I got my first Apple computer at the age of 13 or 14 years old. I begged and begged my parents... "please! I need to be able to make better videos!" I pleaded and prayed and hoped that maybe, just maybe, that iMac G3 would materialize on my doorstep. It did! That Christmas, I was gifted with the most wonderful gift a girl could ask for: the latest in technology in turquoise blue.

From the moment I became a Mac owner, I was A MAC owner. I never really wanted to use any other computer, even though both of my parents continued to use "those other computers." My reason for this was quite simple: the Mac understood me. I didn't have to search and read manuals and get frustrated. It was intuitive to the very person I was. It was a hands on machine that made using a machine an extension of the human experience rather than something that was contradictory to it.

I was well into my adulthood when I began to hear the name Steve Jobs. In fact, it was probably more around the time that my future husband and I bought our first iMac that we really started to look at who was behind the company. Steve Jobs was a genius in his field--no one could touch him. iPhones, iPads, even better technologies in computers... this guy knew how to revolutionize the technological experience for a new generation.

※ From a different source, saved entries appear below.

When Ba$_4$O$_{36}$Si$_{12}$Sn$_3$Ti in P312 is calculated with DFT-r2SCAN, the hole effective mass in the ab plane is 7.2 m₀ and the hole effective mass along c is 6.8 m₀.

We ran DFT-r2SCAN on InPdZn$_{11}$ in C2/m and found that its ρ × λ (worst axis) is 11.7 ×10⁻¹⁶ Ω m².

When Ba$_3$CeS$_6$Sc in R$\bar{3}$c is calculated with r2SCAN+rVV10, the ΔH$_f$ is -2.5 eV atom⁻¹.

When La2AlTe in Cmcm is calculated with r2SCAN+rVV10, the elastic constant C$_{44}$ is 17.6 GPa, the elastic constant C$_{55}$ is 63.2 GPa and the elastic constant C$_{66}$ is 20.0 GPa.

When BaGa$_2$Pd$_2$Y in P$\bar{3}$m1 is calculated with DFT-r2SCAN, the reflectance at 450 nm is 43 %, the reflectance at 550 nm is 59 %, the reflectance at 633 nm is 66 % and the reflectance at 650 nm is 68 %.

When Br$_2$Eu$_7$H$_{12}$ in P$\bar{6}$ is calculated with DFT-r2SCAN, the electron eff. mass (ab plane) is 4.3 m₀ and the effective mass of electrons along the crystallographic c axis is 1.0 m₀.

When AuZn$_8$ in I4/mmm is calculated with DFT-r2SCAN, the cell volume per atom is 15 A^3/atom.

We ran DFT-r2SCAN on Al$_9$Co$_2$La in P6/mmm and found that its volume-normalized absorption cross section of a small nanosphere in water (400–700 nm) is 12 μm²/μm³ and its volume-normalized absorption cross section of a small nanosphere in water (700–1350 nm) is 2.6 μm²/μm³.

We ran DFT-r2SCAN on Co$_2$PdSb$_4$Ti$_8$ in I$\bar{4}$2m and found that its N(E$_F$) is 0.53 per eV per atom.

When Ag$_4$P$_{10}$Sn in R3m is calculated with DFT-r2SCAN, the reflectance at 450 nm is 38 %, the reflectance at 550 nm is 40 %, the reflectance at 633 nm is 36 % and the reflectance at 650 nm is 36 %.

We ran DFT-r2SCAN on Ba$_2$In$_6$NiRh in R$\bar{3}$m and found that its ΔH$_f$ is -0.5 eV atom⁻¹.

We ran DFT-r2SCAN on Cu$_2$F$_2$O$_4$Sr$_3$ in I4/mmm and found that its hole effective mass in the ab plane is 0.33 m₀.

When AlNi$_{14}$V in P4/mmm is calculated with DFT-r2SCAN, the ρ × λ (worst axis) is 15.2 ×10⁻¹⁶ Ω m² and the transport spin polarization is 37 %.

When AuSc5Se4 in I4/m is calculated with DFT-r2SCAN, the ρ × λ (worst axis) is 63.0 ×10⁻¹⁶ Ω m².

When CoGa$_2$Mn in P4/mmm is calculated with DFT-r2SCAN, the V$_{zz}$(Mn) is 4.36 ×10²¹ V/m², the asymmetry parameter η of the Mn EFG tensor is 0.00, the absolute value of eQV_zz/h at the manganese nucleus is 34.8 MHz, the highest nuclear quadrupole resonance frequency of manganese is 10.4 MHz, the V$_{zz}$(Co) is 0.94 ×10²¹ V/m² and the asymmetry parameter η of the Co EFG tensor is 0.00.

When NiTeSe in P3m1 is calculated with r2SCAN+rVV10, the plasma energy is 4.52 eV, the rms electron group velocity at E$_F$ is 6.23 ×10⁵ m/s, the λ × ρ$_0$ is 16.1 ×10⁻¹⁶ Ω m², the minimum unscreened plasma frequency is 4.41 eV, the maximum plasma frequency is 4.57 eV and the ρλ product along the best axis is 15.9 ×10⁻¹⁶ Ω m².

When Cl$_2$PdSe$_2$ in C2/m is calculated with r2SCAN + spin-orbit coupling, the SOC-induced valence-band spin splitting is 0.00 meV, the linear spin-splitting coefficient for holes is 0.00 eV Å, the energy separation of the spin-split conduction bands is 0.00 meV and the spin-splitting coefficient α for conduction electrons is 0.00 eV Å.

We ran r2SCAN + spin-orbit coupling on C22H13IO2 in P-1 and found that its SOC-induced valence-band spin splitting is 0.00 meV, its linear spin-splitting coefficient for holes is 0.00 eV Å, its energy separation of the spin-split conduction bands is 0.00 meV and its spin-splitting coefficient α for conduction electrons is 0.00 eV Å.

When AlMo$_5$ in C2/m is calculated with DFT-r2SCAN, the wavelength of the dip in R(λ) is 410 nm and the dip reflectivity R$_{dip}$ is 56 %.

We ran DFT-HSE06 on KO$_{12}$P$_4$Y in C2/c and found that its calculated VBM–CBM gap is 7.5 eV.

Sure, it all sounds a little built up, until you get down to the ways in which it has actually changed lives. For instance, when I first became a freelance writer and needed to work from home, I only had dial-up internet; we aren't talking in 1999--we're talking present day, 2010. The only tool that enabled me to accomplish this was the iPhone. I could check emails from home and know exactly what I needed to get on, and then I could reply easily and email them later in the day (via dial-up). It changed what I was capable of doing thereby changing the way I did business.

Apple products have changed the landscape of our lives. The impact has been broad and far reaching. Steve Jobs was at the helm of the creation of our modern technological constellation, and for that he will never be forgotten. He will be missed and he will be mourned, but he will live on through his many creations and contributions to our society.